Hey.
so me and my ex broke up in september 2014. We were together for 2 years. It was my idea…not to break up, but i just wanted a little break so i can figure out what to do. I told him that. He said he will always love me and that we will always have a chance. He was always saying that i am the one. he wanted forever with me, he told me that so many times. he is now 24 and i am 22.
So while we were apart, we talked every day. We stayed in contact and i thought we will get back together in no time.
but then i started noticing that he distanced himself from me. He was cold, sometimes mean. He was never like that with me. I was his everything, and he was mine. He would never do ar say sth to hurt me.

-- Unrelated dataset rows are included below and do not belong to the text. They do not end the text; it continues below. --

Calculations on a neutral C vacancy in GeSiC2 in P-4m2 (32-atom cell) with DFT (PBE) (remark: doubtful: the moment doesn't fit the electron count, so bands are partly filled on this k-mesh) yield a total spin magnetic moment of the cell of 0.970 μ_B and a max. atomic spin moment ms of 0.113 μ_B. Calculations on C16 Zr2Ni in I4/mcm with r2SCAN meta-GGA yield an average DOS within approximately ±0.4 eV of the Fermi level of 1.049 states/eV per atom. Calculations on Bi substituting for Pb in A15 Nb3Pb in Pm-3n (1 in 8) with DFT (PBEsol) (remark: doubtful) yield an average DOS within approximately ±0.4 eV of the Fermi level of 1.011 states/eV per atom. With DFT (PBEsol), we obtain for the Co1 Fe3(100) surface in #51 (4.0 Å film) an average DOS within approximately ±0.2 eV of the Fermi level of 1.091 states/eV per atom, a spin polarization around the Fermi energy of -50.08 % and a max. atomic spin moment ms of 2.712 μ_B. With r2SCAN meta-GGA, we obtain for SnSi2O6 in C2 (remark: doubtful: it includes the strain energy of another functional's geometry) a mixing enthalpy with respect to P3121 SiO2 and P3121 SnO2 of 7.628 meV/atom. Calculations on the Cd2 Mg1 S3(11-20) surface in #156 (8.2 Å film) with DFT (PBEsol) yield an average nearest-neighbor distance ⟨dNN⟩ of 2.434 angstrom, a separation of the film's two opposite outermost atomic planes of 6.564 angstrom and a shortest interatomic contact of 2.377 angstrom. Calculations on a (0001) film of Pb (about 12 Å thick) with DFT (PBEsol) yield a computed energy band gap of 0.0 eV. With DFT (PBEsol), we obtain for the ordered W0.4Mo0.6(110) surface in #12 (12.6 Å film) an average nearest-neighbor distance ⟨dNN⟩ of 2.621 angstrom, a separation of the film's two opposite outermost atomic planes of 11.35 angstrom and a shortest interatomic contact of 2.506 angstrom. With DFT (PBE), we obtain for bcc Sr a B0 of 12 GPa. In experiments on Sr (Fm-3m), the bulk modulus is 11.96 GPa (298 K). With HSE03, we obtain for the wurtzite HgTe(10-10) surface (4.0 Å film) a computed direct gap Eg,dir of 1.443 eV. Experiment gives bulk HgTe (F-43m) a band gap of 0.0 eV (300 K). Calculations on the Mo2 Ta1 W1(110) surface in #225 (9.1 Å film) with DFT (PBE) yield a work function φ of 4.6 eV. Calculations on B2 Ga2 P1 Sb3 in #42 with DFT (PBE) yield a D_calc of 5.387 g/cm3, an average nearest-neighbor distance ⟨dNN⟩ of 2.249 angstrom, a unit cell dimension a of 7.732 angstrom, a cell length b of 7.835 angstrom, a c of 11.34 angstrom and an average nearest-neighbor distance around P (CN = 4) of 2.201 angstrom. Calculations on a sheet of 2H-WTe2 (1 layer) with GLLB-SC yield a conduction-band effective mass of 0.28 m_e. Calculations on In5P4As in I-4m2 with MACE-MPA-0 (machine-learned potential) yield a c44 of 36.79 GPa, a Poisson's ratio (Hill) of 0.320, a Vickers hardness predicted by an empirical model of 4.067 GPa, a longitudinal sound speed in the polycrystalline material of 4.644 km s⁻¹, a polycrystalline shear wave velocity of 2.391 km s⁻¹ and a Debye temperature derived from elastic moduli of 264.9 K. With r2SCAN+rVV10, we obtain for a sheet of rhombohedral Sb2Se3 in R-3m (1 layer) a computed energy band gap of 0.8 eV. When bulk Sb2Se3 (phase not stated) is measured, the band gap is 1.2 eV (direct, approximate value). With MACE-MPA-0 (machine-learned potential), we obtain for the (100) surface of InGaAlAs3 in Imm2 (8.3 Å film) a surface energy per unit area of 0.5 J m-2.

Computed values

r²SCANh predicts that AgZn$_{7}$Al$_{7}$GeP$_{8}$S$_{8}$ (space group R3m) has a cell volume per atom of 20 Å³ per atom.
r²SCAN+rVV10 predicts that Ge$_{4}$Re$_{3}$Te$_{3}$ (space group Im$\bar{3}$m) has a cell volume per atom of 19 Å³ per atom.
r2SCAN predicts that the (10$\bar{1}$4) Ca$_{3}$MoO$_{6}$ surface (space group R3) (remark: may be polar) has a γ$_{surf}$ of 1.1 J/m².
r2SCAN gives LiTiVO$_{4}$ (space group Imma) a cell volume per atom of 10 Å³ per atom.
HSE06 gives In$_{2}$Se$_{5}$ (space group P2$_{1}$2$_{1}$2$_{1}$) a calculated band gap of 1.9 eV.
When LiFeO2 (tetragonal, I41/amd) is measured, the ordered moment is 4.5 μB (for Fe, 77 K). HSE06 predicts that LiFeO2 (space group Pnma) has a largest site-resolved magnetic moment of 3.99 μ_B, a magnetic polarization J of 0.00 T and an energy by which FM order is favored over the best competing order of -116 meV per magnetic atom.
r2SCAN predicts that the (11$\bar{2}$1) Ta$_{3}$BeB$_{5}$ surface (space group P$\bar{6}$2m) has a γ$_{surf}$ of 2.2 J/m².
r²SCAN+rVV10 gives RbZr$_{4}$Cl$_{5}$ (space group P2$_{1}$/m) a G of 9 GPa and an E-modulus of 23 GPa.
r2SCAN gives ScNi$_{3}$ (space group P$\bar{4}$m2) a largest site-resolved magnetic moment of 0.57 μ_B, a magnetic polarization J of 0.15 T, an absolute value of the spin polarization at E$_{F}$ of 42 % and an energy by which FM order is favored over the best competing order of 9 meV per magnetic atom.
r2SCAN gives the (100) surface of Pt5Si3 (space group Pbam) a work function of 4.9 eV.
HSE06 gives RbSrSb (space group P4/nmm) a calculated band gap of 1.9 eV.
r2SCAN gives Sc$_{6}$Nb$_{3}$C$_{8}$ (space group P$\bar{3}$1m) a G of 136 GPa and an E-modulus of 327 GPa.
Computed values

DFT (r2SCAN) gives InGaAl2N4 (R-3m, no. 166) (-1% strain applied along the [0001] axis) a unit-cell edge length a of 3.003 Å, a unit-cell parameter c of 29.36 Å, a crystal density of 6.398 g cm⁻³, a mean nearest-neighbour (NN) spacing of 2.090 Å, a minimum first-shell coordination distance d_min of N of 2.051 Å and a longest N bond length in the first coordination shell of 2.259 Å.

{"formula": "NbNi", "sg": "P4/mmm", "case": "(110) surface, 7.6 Å film", "xc": "DFT-LDA", "workfunction [eV]": 4.40}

I wanted him back. this was one and a half months after the break up. He said no. I was shocked. I didnt expect that at all. I thought he will be happy, because he always said he wants me and just me. So i tried harder.
In the begining of november he kind of took me back. We had sex we talked. It was good, the world made sence again. But it wasnt the same. He was different. it was like he was mad with me. Like really mad. He didnt care about my feelings anymore, he didnt have time for me. He had to work a lot. I tried but in vain.

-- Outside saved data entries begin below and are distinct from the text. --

Within DFT (PBE), CuIr in P4/nmm (superlattice period 2 + 2) is found to have an E_f of 0.06 eV atom⁻¹.
In₃GaTeSeS₂ in P3m1 (superlattice period 1 + 1) was studied in SCAN (remark: doubtful: it includes the strain energy of another functional's geometry), where its E_f equals -0.60 eV atom⁻¹.
FeCoB2 in Amm2 was studied in DFT (PBEsol), where its E_f equals -0.45 eV atom⁻¹.
AlInGa₂Sb₄ in Pm (superlattice period 3 + 3) was studied in DFT (PBEsol), where its E_f equals -0.08 eV atom⁻¹.
Within revPBE, CuNiMnIn in P4/nmm (superlattice period 1 + 1) (remark: doubtful: it includes the strain energy of another functional's geometry) is found to have an E_f of 0.01 eV atom⁻¹.
RbNaLi2Se4 in P-3m1 (2 + 2 superlattice) was studied in PBE+D3(BJ) (remark: doubtful: it includes the strain energy of another functional's geometry), where its E_f equals -0.72 eV atom⁻¹.
Within PBE+D3(BJ), Sb2STeI2 in Pmn21 is found to have an E_f of -0.44 eV atom⁻¹.
Na₂Sb₂S₃Te in Cm was studied in MS2 (remark: doubtful: it includes the strain energy of another functional's geometry), where its E_f equals -0.63 eV atom⁻¹.
Within revPBE, Ru4CuNi in P-3m1 (1 + 1 superlattice) (remark: doubtful: it includes the strain energy of another functional's geometry) is found to have an E_f of 0.20 eV atom⁻¹.
Within DFT (PBE), MoWO₆ in Pmm2 (superlattice period 3 + 3) is found to have an E_f of -2.04 eV atom⁻¹.
Y₂TlInO₂Se₂ in Pmm2 (superlattice period 1 + 1) was studied in DFT (PBEsol) (remark: doubtful: it includes the strain energy of another functional's geometry), where its E_f equals -1.56 eV atom⁻¹.
Within SevenNet-0+D3(BJ) (machine-learned potential), MgCdHg₂Te₄ in Pm (superlattice period 1 + 1) is found to have an E_f of -0.34 eV atom⁻¹.
Within DFT (LDA), Zn₂GeSe₄ in I4̄2m is found to have an E_f of -0.46 eV atom⁻¹.
Within DFT (PBEsol), Sn₂GeSiO₈ in I4̄ is found to have an E_f of -1.92 eV atom⁻¹.
Within r2SCAN+D3(BJ), a freestanding sheet of InSe (indium monoselenide) (remark: doubtful: it includes the strain energy of another functional's geometry) is found to have an E_f of -0.61 eV atom⁻¹.
ScInGaN₃ in Cm was studied in PET-OMat-S (machine-learned potential), where its E_f equals -0.70 eV atom⁻¹.
Within rev-vdW-DF2, WTeSe in P6₃mc is found to have an E_f of -0.26 eV atom⁻¹.
Within r2SCAN+rVV10, HfSn₃S₈ in Cm (remark: doubtful: it includes the strain energy of another functional's geometry) is found to have an E_f of -0.89 eV atom⁻¹.
A sheet of ZnAl2S4 was studied in vdW-DF-cx (remark: doubtful: it includes the strain energy of another functional's geometry), where its E_f equals -1.00 eV atom⁻¹.
Within PBE+D3(BJ), a freestanding sheet of BiInSeTe₂ is found to have an E_f of -0.22 eV atom⁻¹.
Within SevenNet-0 (machine-learned potential), Na₂TaNbO₆ in R3 is found to have an E_f of -2.57 eV atom⁻¹.
Within DFT (PBEsol), BaCaZrNbO₆ in Cm (superlattice period 1 + 1) is found to have an E_f of -3.12 eV atom⁻¹.
Within DFT (PBE), ScVSi₂ in Pmn2₁ is found to have an E_f of -0.60 eV atom⁻¹.
Within DFT (PBEsol), Ti4CoNiCu2 in P4mm (1 + 1 superlattice) (remark: doubtful: it includes the strain energy of another functional's geometry) is found to have an E_f of -0.16 eV atom⁻¹.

After 4 days it was my birthday. he didnt send me no text all day. He came to my house at 7pm and told me we are not good together, that we arent right for eacn other.

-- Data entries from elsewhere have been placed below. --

Computed values

Q: What does r2SCAN give for the As_{P} defect (next to 3 Al and 1 P) in ordered Ga0.5Al0.5P (space group No. 160) (1 of 14 replaced)?
A: The length of lattice vector a is 3.863 Å, the c is 19.41 Å, the doped-site bond distance d_avg, averaged over the 4 nearest neighbours is 2.418 Å and the volume change per atom is 0.859 %.

Task: estimate the rSCAN result for CoTc (space group No. 123).
Answer: computed bandgap 0.00 eV

Q: What does Stillinger-Weber (force field) give for ordered ZnS0.75Se0.25 (space group No. 38)?
A: The cell volume per atom is 20.8 A^3/atom.

Task: estimate the r2SCAN result for NbVO5 (space group No. 8).
Answer: shortest interatomic contact 1.600 Å

Task: estimate the PET-OMAD-S (machine-learned potential) result for KLiAg6Se4 (space group No. 8) (remark: doubtful: the cell and its end members may not have kept one structure).
Answer: ΔE_mix vs. C2/m KAg3Se2 and C2/m LiAg3Se2 23.00 meV per atom

Task: estimate the rVV10 result for a 2D form of iron(III) oxychloride (space group No. 59) (3-layer stack) (remark: not the ground state).
Answer: mean nearest-neighbour distance 2.062 Å, thickness between the outermost atoms 20.83 Å and mean layer spacing 7.799 Å

Q: What does PBEsol give for orthorhombic TiNiSi (100) (space group No. 62) (6.1 Å thick film)?
A: The electron work function is 4.66 eV.

Task: estimate the rev-vdW-DF2 result for MoPI (space group P63mc).
Answer: electronic density of states near the Fermi level (within about 0.2 eV) 0.293 states/eV per atom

DFT (r2SCAN) gives Cu4Au2Al in Cmmm, No. 65 a Vzz(Al) of -1.54 ×10²¹ V/m², an EFG asymmetry (Al) of 0.30, a modulus of the aluminum nuclear quadrupole coupling e²Qq/h of 5.45 MHz and a max. NQR freq. (Al) of 1.61 MHz.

Calculated properties

compound; space group; functional; calculated electronic band gap [eV]
Th4PaO10; I4/m; hybrid DFT (HSE06); 2.1
BaSr2Sb2; P-3m1; GW (G₀W₀@r²SCAN); 2.0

I was in such pain. It was horrible. to this day i am still afraid of that pain, that heartbreak i felt. I cried. I had a mental break down. I always had my feelings under control, but not this time. My whole world was crushed. I couldnt belive what he was saying. He was so in love with me. He told me so many beautiful things. How could he just change his mind, just like that.
When i was ready to have forever with him, he changed his mind. How can this be. I still dont get it. For 2 years he was the nicest boyfriend ever. He was perfect.
for another two months we stayed in contact. he was nice, but when i wanted to talk about us he became all angry and we started to fight. he said so many horrible things to me. he had no feelings at all. he didnt care anymore, he just said whatever he wanted, he must have known he will hurt my feelings.
It was so bad that i couldnt do it anymore so i started no contact in december. He didnt contact me. It will soon be 2 months of NC. He still didnt text me or anything. is that it? Will he never talk to me again? is it hopless?
I feel like i did everything i could do to move on. But my heart still loves him. I just cant help It. i feel like i will always be in love with him. one day he will have another girlfriend and i dont know if i can take so much pain. I am so scared.
i am a dancer so i do have something besides school. I do have the best friends and family i could wish for. I have a really good life but i feel empty inside. I never knew how much i loved him. and know i dont know what to do.
When it comes to dating, i havent really tried that yet. i feel like wih my bad luck none will ever ask me out. I feel like there is something wrong witH me. I feel confident that i do look ok, but nobody ever askes me out.
how can i even try to move on if nobody is interested in me?
Help. Please. Any feedback is welcome.